» **REQUIRED WORK**: List all the treats that the text about Michael's birthday names when it describes Elton Old Hall.

Sunday, 13 November 2016

Now I am in a holiday humour

Sally, Emily, Alex, Janet, Harriet and Michael, the Shakespeare Birthday Boy, in Autumn

Elton Old Hall

Soft padded luxury beds, piping hot showers, stairs, levels, space to spread, a bright conservatory and a walled garden – these were some of the treats at Elton Old Hall where we went to celebrate Michael’s birthday. Michael is my “Shakespeare buddy” and the man with whom I can be a Royal Shakespeare Company nerd without irony or embarrassment. We met in 1986 (soon after I married Sally) on the RSC summer school in Stratford-upon-Avon, the year The Swan theatre opened and we’ve seen just about every RSC production since then (and, separately, a fair few before that year too.)

Michael, Harriet, Tony, Sally, Alex, Joyce, Emily and the two Shakespeare "anoraks," me with Michael

Then and Now

Back in 1986 Michael and I were young whippersnappers on the Summer School, mixing with venerable folk who had seen Paul Robeson, Laurence Olivier and Vivian Leigh on the RSC stage. Now, in the approaching Autumn of our lives, we are the venerable ones who witnessed Sean Bean as a “teenage” Romeo….

» **DATA EXCERPTS**:
Relaxed structures: Mn3Co3Ge2

In Mn3Co3Ge2, every Co atom was replaced by Ni or Ru. Each began in the structure of Mn3Co3Ge2, and the atoms and the lattice relaxed within its symmetry.

Mn3Co3Ge2 (Amm2), spin-polarized, relaxed in r2SCAN+rVV10 (VASP) (doubtful):
{"group": "Amm2", "cell": {"a": 4.31, "b": 5.311, "c": 8.957}, "sites": [["Co", "2a", 0, 0, 0.1703], ["Co", "4e", 0.5, 0.2382, 0.0759], ["Ge", "2a", 0, 0, 0.668], ["Ge", "2b", 0.5, 0, 0.3345], ["Mn", "2b", 0.5, 0, 0.8285], ["Mn", "4d", 0, 0.2495, 0.9234]]}

Mn3Ru3Ge2 (Amm2), spin-polarized, relaxed in r2SCAN+rVV10 (VASP) (doubtful):
{"group": "Amm2", "cell": {"a": 4.38, "b": 5.708, "c": 8.84}, "sites": [["Ge", "2a", 0, 0, 0.665], ["Ge", "2b", 0.5, 0, 0.3325], ["Mn", "2b", 0.5, 0, 0.8451], ["Mn", "4d", 0, 0.25, 0.4123], ["Ru", "2a", 0, 0, 0.1603], ["Ru", "4e", 0.5, 0.2421, 0.5863]]}

Mn3Ru3Ge2 (Amm2), held on the lattice of Mn3Co3Ge2, spin-polarized, relaxed in PBE (VASP):
{"group": "Amm2", "cell": {"a": 4.15, "b": 5.181, "c": 8.749}, "sites": [["Ge", "2a", 0, 0, 0.6686], ["Ge", "2b", 0.5, 0, 0.3338], ["Mn", "2b", 0.5, 0, 0.8346], ["Mn", "4d", 0, 0.2365, 0.9166], ["Ru", "2a", 0, 0, 0.1736], ["Ru", "4e", 0.5, 0.2452, 0.5781]]}

Relaxed structures: MgZn2O3

Films of MgZn2O3 with (11-20) faces were cut to different thicknesses. Each has the bulk's composition, and bare surfaces. Indices refer to the conventional cell of the ordered crystal (P3m1). On the cubic axes of the simpler crystal in which Mg and Zn aren't told apart, (11-20) is of the type {110}. The in-plane lattice was held at the bulk's, and all atoms relaxed.

The (11-20) surface of MgZn2O3 (P3m1), 4.8 Å film, relaxed in PBEsol (Quantum ESPRESSO):
18
Lattice="7.8576 0 0 0 5.5887 0 0 0 16.2308" pbc="T T F"
O 4.485 0.858 6.503
O 1.926 2.693 6.54
O 7.202 4.63 6.472
Mg 2.608 0.944 6.593
Zn 0.109 2.956 6.726
Zn 5.376 4.846 6.718
Zn 5.153 1.809 8.115
O 7.132 1.813 8.115
Mg 2.624 3.657 8.115
O 4.585 3.683 8.115
O 1.937 5.5 8.115
Zn 7.839 5.569 8.115
Zn 0.109 2.956 9.505
Zn 5.376 4.846 9.512
Mg 2.608 0.944 9.638
O 4.485 0.858 9.728
O 1.926 2.693 9.691
O 7.202 4.63 9.759

The (11-20) surface of MgZn2O3 (P3m1), 6.5 Å film, relaxed in PBEsol (Quantum ESPRESSO):
24
Lattice="7.8576 0 0 0 5.5887 0 0 0 17.8462" pbc="T T F"
O 4.502 0.851 6.484
O 1.927 2.712 6.541
O 7.191 4.636 6.484
Mg 2.627 0.973 6.593
Zn 0.113 2.973 6.769
Zn 5.368 4.833 6.808
Zn 5.199 1.829 8.008
O 7.165 1.83 8.127
Mg 2.602 3.685 8.086
O 4.564 3.679 8.143
O 1.96 5.542 8.106
Zn 7.857 5.578 8.07
O 4.564 0.884 9.703
O 1.96 2.748 9.74
O 7.165 4.624 9.72
Mg 2.602 0.891 9.76
Zn 7.857 2.784 9.776
Zn 5.199 4.623 9.838
Zn 5.368 2.038 11.038
Zn 0.113 0.179 11.078
Mg 2.627 3.767 11.254
O 1.927 5.507 11.306
O 7.191 1.841 11.363
O 4.502 3.645 11.362

The (11-20) surface of MgZn2O3 (P3m1), 8.1 Å film, relaxed in PBEsol (Quantum ESPRESSO):
30
Lattice="7.8576 0 0 0 5.5887 0 0 0 19.4616" pbc="T T F"
O 4.505 0.874 6.502
O 1.926 2.716 6.534
O 7.204 4.644 6.481
Mg 2.629 0.979 6.587
Zn 0.112 2.974 6.761
Zn 5.382 4.857 6.773
Zn 5.189 1.825 8.067
O 7.162 1.829 8.12
Mg 2.607 3.689 8.081
O 4.572 3.691 8.114
O 1.961 5.545 8.098
Zn 0.001 5.576 8.09
Mg 2.575 0.894 9.731
O 4.552 0.901 9.731
O 1.973 2.772 9.731
Zn 7.856 2.768 9.731
Zn 5.234 4.636 9.731
O 7.205 4.637 9.731
O 7.162 1.829 11.342
O 4.572 3.691 11.348
Zn 5.189 1.825 11.394
Mg 2.607 3.689 11.381
O 1.961 5.545 11.363
Zn 0.001 5.576 11.372
Zn 0.112 2.974 12.701
Zn 5.382 4.857 12.689
Mg 2.629 0.979 12.874
O 1.926 2.716 12.928
O 4.505 0.874 12.96
O 7.204 4.644 12.981

The (11-20) surface of MgZn2O3 (P3m1), 9.7 Å film, relaxed in PBEsol (Quantum ESPRESSO):
36
Lattice="7.8576 0 0 0 5.5887 0 0 0 21.077" pbc="T T F"
O 4.507 0.874 6.495
O 1.931 2.723 6.53
O 7.202 4.647 6.483
Mg 2.631 0.984 6.582
Zn 0.117 2.981 6.764
Zn 5.382 4.859 6.789
Zn 5.197 1.836 8.045
O 7.167 1.835 8.123
Mg 2.612 3.697 8.076
O 4.576 3.698 8.13
Zn 0.003 5.583 8.085
O 1.963 5.55 8.094
Mg 2.579 0.901 9.728
O 4.556 0.901 9.712
Zn 0.001 2.773 9.746
O 1.972 2.775 9.721
O 7.202 4.639 9.724
Zn 5.23 4.631 9.778
Zn 5.23 1.836 11.3
Mg 2.579 3.695 11.349
Zn 0.001 5.567 11.331
O 7.202 1.845 11.353
O 4.556 3.695 11.365
O 1.972 5.569 11.356
O 4.576 0.903 12.947
Mg 2.612 0.902 13.001
Zn 0.003 2.789 12.992
O 1.963 2.756 12.983
Zn 5.197 4.631 13.032
O 7.167 4.63 12.954
Zn 0.117 0.186 14.313
Zn 5.382 2.065 14.288
Mg 2.631 3.778 14.495
O 1.931 5.517 14.547
O 7.202 1.853 14.594
O 4.507 3.669 14.582

Relaxed structures: Fm-3m Co2FeAl(100) on P4/nmm LaOCl(001)

1 cell of Co2FeAl(100) on 1 of LaOCl(001), with [01-1] along [100]; the film is strained by +2.7% and +2.7% in the plane and −3.0% along its normal. The learned potential PET-MAD placed the film on the substrate, for up to three pairs of terminations. DFT then relaxed up to 6 Å on each side of the interface, with the rest of the substrate held and the rest of the film rigid, and the same atoms of each slab alone.

The interface (5 Al, 6 Cl, 10 Co, 5 Fe, 6 La and 6 O atoms), relaxed in r2SCAN+rVV10:
38
Lattice="4.0991 0 0 0 4.0991 0 0 0 48" pbc="T T F"
Cl 2.048 0.003 7.191
La 0.003 2.049 8.604
O 0.005 0.001 9.819
O 2.054 2.05 9.816
La 2.052 0.002 11.026
Cl 0 2.05 12.379
Cl 2.05 0 14.181
La 0 2.05 15.512
O 0 0 16.725
O 2.05 2.05 16.725
La 2.05 0 17.937
Cl 0 2.05 19.268
Cl 2.05 0 21.07
La 0.006 2.049 22.392
O 0.007 0 23.604
O 2.058 2.049 23.603
La 2.058 0 24.815
Cl 0.015 2.049 26.116
Fe 0.036 2.046 28.619
Al 2.083 4.096 28.602
Co 2.086 2.046 29.894
Co 0.035 4.096 29.894
Al 0.037 2.046 31.342
Fe 2.086 4.096 31.372
Co 2.087 2.046 32.704
Co 0.037 4.096 32.705
Fe 0.038 2.046 34.107
Al 2.088 4.096 34.107
Co 2.088 2.046 35.476
Co 0.038 4.096 35.476
Al 0.038 2.046 36.845
Fe 2.088 4.096 36.845
Co 2.088 2.046 38.213
Co 0.038 4.096 38.213
Fe 0.038 2.046 39.582
Al 2.088 4.096 39.582
Co 2.088 2.046 40.951
Co 0.038 4.096 40.951

The strained slab of Fm-3m Co2FeAl(100) alone (5 Al, 10 Co and 5 Fe atoms), relaxed in r2SCAN+rVV10:
20
Lattice="4.0991 0 0 0 4.0991 0 0 0 25.6" pbc="T T F"
Al 2.103 4.093 6.585
Fe 0.054 2.044 6.672
Co 2.103 2.044 7.884
Co 0.054 4.094 7.885
Al 0.054 2.044 9.355
Fe 2.103 4.094 9.367
Co 2.103 2.044 10.704
Co 0.054 4.094 10.705
Fe 0.054 2.044 12.116
Al 2.103 4.094 12.116
Co 2.103 2.044 13.484
Co 0.054 4.094 13.484
Al 0.054 2.044 14.853
Fe 2.103 4.094 14.853
Co 2.103 2.044 16.222
Co 0.054 4.094 16.222
Fe 0.054 2.044 17.591
Al 2.103 4.094 17.591
Co 2.103 2.044 18.959
Co 0.054 4.094 18.959

The interface (5 Al, 6 Cl, 10 Co, 5 Fe, 6 La and 6 O atoms), relaxed in r2SCAN+rVV10:
38
Lattice="4.0991 0 0 0 4.0991 0 0 0 48" pbc="T T F"
Cl 2.048 0.003 7.451
La 0.003 2.049 8.865
O 0.005 0.001 10.079
O 2.054 2.05 10.076
La 2.052 0.002 11.287
Cl 0 2.05 12.64
Cl 2.05 0 14.442
La 0 2.05 15.773
O 0 0 16.985
O 2.05 2.05 16.985
La 2.05 0 18.198
Cl 0 2.05 19.529
Cl 2.05 0 21.331
La 0.023 2.077 22.666
O 0.025 0.034 23.883
O 2.077 2.079 23.883
La 2.079 0.031 25.099
Cl 0.032 2.107 26.372
Co 0.904 1.024 28.336
Co 3.129 2.949 28.375
Fe 2.983 0.904 29.655
Al 1.051 3.033 29.708
Co 0.974 0.963 31.05
Co 3.057 2.986 31.073
Al 3.036 0.945 32.441
Fe 0.994 3.002 32.44
Co 0.994 0.953 33.821
Co 3.044 3.002 33.821
Fe 3.044 0.953 35.19
Al 0.994 3.002 35.19
Co 0.994 0.953 36.559
Co 3.044 3.002 36.559
Al 3.044 0.953 37.927
Fe 0.994 3.002 37.927
Co 0.994 0.953 39.296
Co 3.044 3.002 39.296
Fe 3.044 0.953 40.665
Al 0.994 3.002 40.665

The strained slab of Fm-3m Co2FeAl(100) alone (5 Al, 10 Co and 5 Fe atoms), relaxed in r2SCAN+rVV10:
20
Lattice="4.0991 0 0 0 4.0991 0 0 0 25.6" pbc="T T F"
Co 1.212 1.185 6.488
Co 3.262 3.235 6.488
Al 1.213 3.235 7.95
Fe 3.262 1.185 7.997
Co 1.213 1.185 9.343
Co 3.262 3.235 9.343
Al 3.262 1.185 10.741
Fe 1.213 3.235 10.735
Co 1.213 1.185 12.116
Co 3.262 3.235 12.116
Fe 3.262 1.185 13.484
Al 1.213 3.235 13.484
Co 1.213 1.185 14.853
Co 3.262 3.235 14.853
Al 3.262 1.185 16.222
Fe 1.213 3.235 16.222
Co 1.213 1.185 17.591
Co 3.262 3.235 17.591
Fe 3.262 1.185 18.959
Al 1.213 3.235 18.959

Relaxed structures: RuO2

One point defect at a time was put into RuO2: O vacancy; O interstitial; C interstitial. The perfect cell has 24 atoms. Its lattice was held, and the atoms relaxed.

A neutral O vacancy in RuO2 (P42/mnm), 24-atom cell, relaxed in r2SCAN:
{"group": "Imm2", "cell": {"a": 6.335, "b": 12.428, "c": 6.335}, "sites": [["O", "2a", 0, 0, 0.8137], ["O", "2b", 0, 0.5, 0.1899], ["O", "2b", 0, 0.5, 0.8035], ["O", "4d", 0, 0.2502, 0.8025], ["O", "4d", 0, 0.2509, 0.1965], ["O", "8e", 0.1933, 0.1231, 0.4967], ["O", "8e", 0.1962, 0.3758, 0.5021], ["Ru", "2a", 0, 0, 0.512], ["Ru", "2b", 0, 0.5, 0.498], ["Ru", "4d", 0, 0.1252, 0.9997], ["Ru", "4d", 0, 0.2496, 0.501], ["Ru", "4d", 0, 0.3743, 0.9973]]}

A neutral O interstitial in RuO2 (P42/mnm), 24-atom cell, relaxed in r2SCAN:
25
Lattice="4.4796 4.4796 0 4.4796 -4.4796 0 4.4796 0 -6.2142" pbc="T T T"
O 10.281 -3.098 -6.21
O 10.272 1.246 -6.193
O 7.541 3.084 -6.181
Ru 8.934 4.413 -6.177
Ru 8.801 -0.115 -6.113
O 7.044 -0.442 -5.375
Ru 6.73 -2.22 -4.719
O 8.016 -3.701 -4.617
O 5.12 -1.014 -4.568
O 9.808 -0.929 -4.615
Ru 6.678 2.194 -4.631
O 8.3 1.087 -4.535
O 5.91 -3.108 -3.093
O 7.639 -1.4 -3.062
Ru 9.029 -0.032 -3.068
O 5.776 1.27 -3.12
Ru 4.369 -0.077 -3.044
O 7.495 3.042 -3.038
O 8.071 0.703 -1.572
Ru 6.707 -2.234 -1.526
O 5.306 -0.882 -1.522
O 3.53 0.822 -1.509
Ru 6.686 2.064 -1.543
O 5.387 3.518 -1.486
O 3.514 -1.952 -0.145

A neutral C interstitial in RuO2 (P42/mnm), 24-atom cell, relaxed in r2SCAN:
{"group": "I-4", "cell": {"a": 6.335, "c": 12.428}, "sites": [["C", "2c", 0, 0.5, 0.25], ["O", "8g", 0.0376, 0.6878, 0.1942], ["O", "8g", 0.0441, 0.7472, 0.9359], ["O", "8g", 0.0656, 0.7595, 0.4406], ["O", "8g", 0.0699, 0.7465, 0.688], ["Ru", "8g", 0.2233, 0.2593, 0.6823], ["Ru", "8g", 0.2366, 0.2563, 0.4386]]}

A neutral C interstitial in RuO2 (P42/mnm), 24-atom cell, relaxed in PBEsol:
{"group": "I-4", "cell": {"a": 6.316, "c": 12.364}, "sites": [["C", "2c", 0, 0.5, 0.25], ["O", "8g", 0.0379, 0.6892, 0.1941], ["O", "8g", 0.0439, 0.7472, 0.9362], ["O", "8g", 0.0657, 0.7592, 0.4407], ["O", "8g", 0.0708, 0.7467, 0.688], ["Ru", "8g", 0.2232, 0.259, 0.6822], ["Ru", "8g", 0.2367, 0.2567, 0.4385]]}

Relaxed structures: SrSe

In SrSe, every Sr atom was replaced by Mg, Ca or Ba. Each began in the structure of SrSe, and the atoms and the lattice relaxed within its symmetry.

CaSe (Fm-3m), relaxed in PBE (our DFT code):
{"group": "Fm-3m", "cell": {"a": 5.958}, "sites": [["Ca", "4a", 0, 0, 0], ["Se", "4b", 0, 0, 0.5]]}

BaSe (Fm-3m), held on the lattice of SrSe, relaxed in PBE (our DFT code):
{"group": "Fm-3m", "cell": {"a": 6.295}, "sites": [["Ba", "4a", 0, 0, 0], ["Se", "4b", 0, 0, 0.5]]}

BaSe (Fm-3m), held on the lattice of SrSe, relaxed in LDA (VASP):
{"group": "Fm-3m", "cell": {"a": 6.136}, "sites": [["Ba", "4a", 0, 0, 0], ["Se", "4b", 0, 0, 0.5]]}

BaSe (Fm-3m), held on the lattice of SrSe, relaxed in r2SCAN (our DFT code):
{"group": "Fm-3m", "cell": {"a": 6.274}, "sites": [["Ba", "4a", 0, 0, 0], ["Se", "4b", 0, 0, 0.5]]}

Relaxed structures: CdSiBi2

In CdSiBi2, a fraction x of the Cd atoms was replaced by Zn. Every composition used one cell of 8 atoms with 2 of these sites, and the atoms and the lattice relaxed.

ZnCdSi2Bi4 (I-4), relaxed in PBEsol:
{"group": "I-4", "cell": {"a": 6.386, "c": 12.39}, "sites": [["Bi", "8g", 0.2377, 0.2405, 0.629], ["Cd", "2a", 0, 0, 0], ["Si", "2b", 0, 0, 0.5], ["Si", "2d", 0, 0.5, 0.75], ["Zn", "2c", 0, 0.5, 0.25]]}

Relaxed crystal structures

PrPd2H2 (P6/mmm), relaxed in r2SCAN:
{"group": "P6/mmm", "cell": {"a": 4.691, "c": 3.599}, "sites": [["Pr", "1a", 0, 0, 0], ["Pd", "2d", "1/3", "2/3", 0.5], ["H", "2c", "1/3", "2/3", 0]]}

BaPdH2 (P4/mmm), relaxed in r2SCAN:
{"group": "P4/mmm", "cell": {"a": 3.853, "c": 4.154}, "sites": [["Ba", "1d", 0.5, 0.5, 0.5], ["Pd", "1a", 0, 0, 0], ["H", "2f", 0, 0.5, 0]]}

BaPdH (Cmcm), relaxed in r2SCAN:
{"group": "Cmcm", "cell": {"a": 3.796, "b": 11.732, "c": 5.489}, "sites": [["Ba", "4c", 0, 0.1331, 0.25], ["Pd", "4c", 0, 0.4069, 0.25], ["H", "4c", 0, 0.8959, 0.25]]}

BaPdH (Cmcm), relaxed in r2SCAN:
{"group": "Cmcm", "cell": {"a": 4.509, "b": 13.472, "c": 4.635}, "sites": [["Ba", "4c", 0, 0.1455, 0.25], ["Pd", "4c", 0, 0.4642, 0.25], ["H", "4c", 0, 0.7557, 0.25]]}

BaPdH (P21/c), relaxed in r2SCAN:
{"group": "P2_1/c", "cell": {"a": 4.591, "b": 7.263, "c": 8.178, "beta": 92.57}, "sites": [["Ba", "4e", 0.222, 0.1722, 0.3029], ["Pd", "4e", 0.322, 0.6441, 0.4687], ["H", "4e", 0.1295, 0.6576, 0.9321]]}

Ba2PdH2 (I4/mmm), relaxed in PBEsol:
{"group": "I4/mmm", "cell": {"a": 3.986, "c": 14.102}, "sites": [["Pd", "2a", 0, 0, 0], ["Ba", "4e", 0, 0, 0.3747], ["H", "4e", 0, 0, 0.1224]]}

Ba2Pd2H (Amm2), relaxed in PBEsol:
{"group": "Amm2", "cell": {"a": 5.164, "b": 3.857, "c": 11.517}, "sites": [["Ba", "2a", 0, 0, 0.137], ["Ba", "2b", 0.5, 0, 0.863], ["Pd", "2a", 0, 0, 0.4167], ["Pd", "2b", 0.5, 0, 0.5767], ["H", "2a", 0, 0, 0.9024]]}

Ba2Pd2H (Amm2), relaxed in r2SCAN:
{"group": "Amm2", "cell": {"a": 5.223, "b": 3.989, "c": 11.706}, "sites": [["Ba", "2a", 0, 0, 0.137], ["Ba", "2b", 0.5, 0, 0.8686], ["Pd", "2a", 0, 0, 0.4158], ["Pd", "2b", 0.5, 0, 0.5818], ["H", "2a", 0, 0, 0.9031]]}

SrPdH (Cmcm), relaxed in r2SCAN:
{"group": "Cmcm", "cell": {"a": 3.779, "b": 11.297, "c": 5.115}, "sites": [["Sr", "4c", 0, 0.1347, 0.25], ["Pd", "4c", 0, 0.4127, 0.25], ["H", "4c", 0, 0.9019, 0.25]]}

Ba2PdH (R-3m), relaxed in PBEsol:
{"group": "R-3m", "cell": {"a": 4.354, "c": 20.788}, "sites": [["Pd", "3a", 0, 0, 0], ["H", "3b", 0, 0, 0.5], ["Ba", "6c", 0, 0, 0.2465]]}

Ba2PdH (I41/amd), relaxed in r2SCAN:
{"group": "I4_1/amd", "origin": 2, "cell": {"a": 6.25, "c": 12.396}, "sites": [["Ba", "8e", 0, 0.25, 0.1328], ["Pd", "4a", 0, 0.75, 0.125], ["H", "4b", 0, 0.25, 0.375]]}

Ba5Pd3H2 (C2/m), relaxed in r2SCAN:
{"group": "C2/m", "cell": {"a": 14.049, "b": 6.311, "c": 9.972, "beta": 135.33}, "sites": [["Pd", "2a", 0, 0, 0], ["Pd", "4i", 0.1923, 0, 0.7862], ["H", "4i", 0.3949, 0, 0.6047], ["Ba", "2b", 0, 0.5, 0], ["Ba", "4i", 0.6897, 0, 0.7936], ["Ba", "4i", 0.8928, 0, 0.5987]]}

Ba5Pd2H3 (C2/m), relaxed in r2SCAN:
{"group": "C2/m", "cell": {"a": 13.794, "b": 6.212, "c": 9.778, "beta": 135.25}, "sites": [["H", "2a", 0, 0, 0], ["H", "4i", 0.2125, 0, 0.8094], ["Pd", "4i", 0.4077, 0, 0.6069], ["Ba", "2b", 0, 0.5, 0], ["Ba", "4i", 0.7151, 0, 0.8139], ["Ba", "4i", 0.9027, 0, 0.5919]]}

Ba2PdH (P4/mmm), relaxed in r2SCAN:
{"group": "P4/mmm", "cell": {"a": 3.984, "c": 15.792}, "sites": [["Pd", "1a", 0, 0, 0], ["Pd", "1d", 0.5, 0.5, 0.5], ["Ba", "2h", 0.5, 0.5, 0.1217], ["Ba", "2g", 0, 0, 0.3839], ["H", "2g", 0, 0, 0.1067]]}

Ba2PdH (Fd-3m), relaxed in r2SCAN:
{"group": "Fd-3m", "origin": 2, "cell": {"a": 12.48}, "sites": [["Pd", "16c", 0, 0, 0], ["H", "16d", 0.5, 0.5, 0.5], ["Ba", "32e", 0.2518, 0.2518, 0.2518]]}

Relaxed structures: TaNbAl6

In TaNbAl6, one Al atom in 36 (next to 8 Al, 2 Nb and 2 Ta) was replaced by In or Hg. All runs used one cell of 48 atoms, in which the atoms and the lattice relaxed.

In substituting for Al (next to 8 Al, 2 Nb and 2 Ta) in TaNbAl6 (C2/m), 1 in 36, relaxed in PBEsol:
48
Lattice="-1.531 5.7612 -7.006 -1.531 -5.7612 -7.006 -9.3752 0 -0.0159" pbc="T T T"
Al -5.807 0 -13.131
Al -8.546 0 -12.272
Al -6.589 -1.929 -11.388
Al -11.288 0 -11.425
Al -6.589 1.929 -11.388
Ta -9.31 -1.96 -10.553
Ta -9.31 1.96 -10.553
Ta -4.636 0 -10.503
Al -7.349 0 -9.66
Al -2.715 -1.948 -9.644
Al -2.715 1.948 -9.644
Al -10.116 -3.842 -8.766
Al -5.428 -1.931 -8.759
In -10.119 0 -8.766
Al -5.428 1.931 -8.759
Al -10.116 3.842 -8.766
Al -3.485 -3.852 -7.883
Al -8.146 -1.949 -7.892
Al -3.515 0 -7.876
Al -8.146 1.949 -7.892
Al -3.485 3.852 -7.883
Nb -6.219 -3.846 -7.011
Nb -1.549 -1.959 -6.973
Nb -6.223 0 -7.023
Nb -1.549 1.959 -6.973
Nb -6.219 3.846 -7.011
Al -8.957 -3.839 -6.137
Al -4.267 -1.928 -6.13
Al -8.942 0 -6.11
Al -4.267 1.928 -6.13
Al -8.957 3.839 -6.137
Al -2.334 -3.852 -5.253
Al -6.996 -1.909 -5.278
Al -2.315 0 -5.263
Al -6.996 1.909 -5.278
Al -2.334 3.852 -5.253
Al -9.743 -1.921 -4.392
Al -5.05 0 -4.387
Al -9.743 1.921 -4.392
Ta -3.109 -1.915 -3.51
Ta -7.792 0 -3.515
Ta -3.109 1.915 -3.51
Al -5.845 -1.909 -2.646
Al -1.16 0 -2.636
Al -5.845 1.909 -2.646
Al -3.897 0 -1.752
Al -6.64 0 -0.887
Nb -0.004 0 0.001

Hg substituting for Al (next to 8 Al, 2 Nb and 2 Ta) in TaNbAl6 (C2/m), 1 in 36, relaxed in PBEsol:
48
Lattice="-1.5316 5.761 -7.0056 -1.5316 -5.761 -7.0056 -9.378 0 -0.0162" pbc="T T T"
Al -5.809 0 -13.13
Al -8.552 0 -12.266
Al -6.593 -1.93 -11.387
Al -11.279 0 -11.41
Al -6.593 1.93 -11.387
Ta -9.307 -1.975 -10.566
Ta -9.307 1.975 -10.566
Ta -4.632 0 -10.498
Al -7.367 0 -9.659
Al -2.701 -1.941 -9.633
Al -2.701 1.941 -9.633
Al -10.119 -3.836 -8.765
Al -5.429 -1.929 -8.757
Hg -10.12 0 -8.775
Al -5.429 1.929 -8.757
Al -10.119 3.836 -8.765
Al -3.484 -3.851 -7.88
Al -8.165 -1.94 -7.901
Al -3.495 0 -7.875
Al -8.165 1.94 -7.901
Al -3.484 3.851 -7.88
Nb -6.22 -3.848 -7.01
Nb -1.556 -1.973 -6.96
Nb -6.231 0 -7.027
Nb -1.556 1.973 -6.96
Nb -6.22 3.848 -7.01
Al -8.961 -3.839 -6.138
Al -4.268 -1.928 -6.131
Al -8.962 0 -6.128
Al -4.268 1.928 -6.131
Al -8.961 3.839 -6.138
Al -7.006 -1.902 -5.29
Al -2.314 0 -5.269
Al -7.006 1.902 -5.29
Al -2.329 -3.857 -5.243
Al -2.329 3.857 -5.243
Al -9.746 -1.921 -4.392
Al -5.052 0 -4.388
Al -9.746 1.921 -4.392
Ta -3.111 -1.913 -3.509
Ta -7.795 0 -3.513
Ta -3.111 1.913 -3.509
Al -5.847 -1.91 -2.647
Al -1.159 0 -2.635
Al -5.847 1.91 -2.647
Al -3.897 0 -1.751
Al -6.642 0 -0.887
Nb -0.004 0 -0.001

» **WRITTEN ANSWER**:
- Soft padded luxury beds
- Piping hot showers
- Stairs
- Levels
- Space to spread
- A bright conservatory
- A walled garden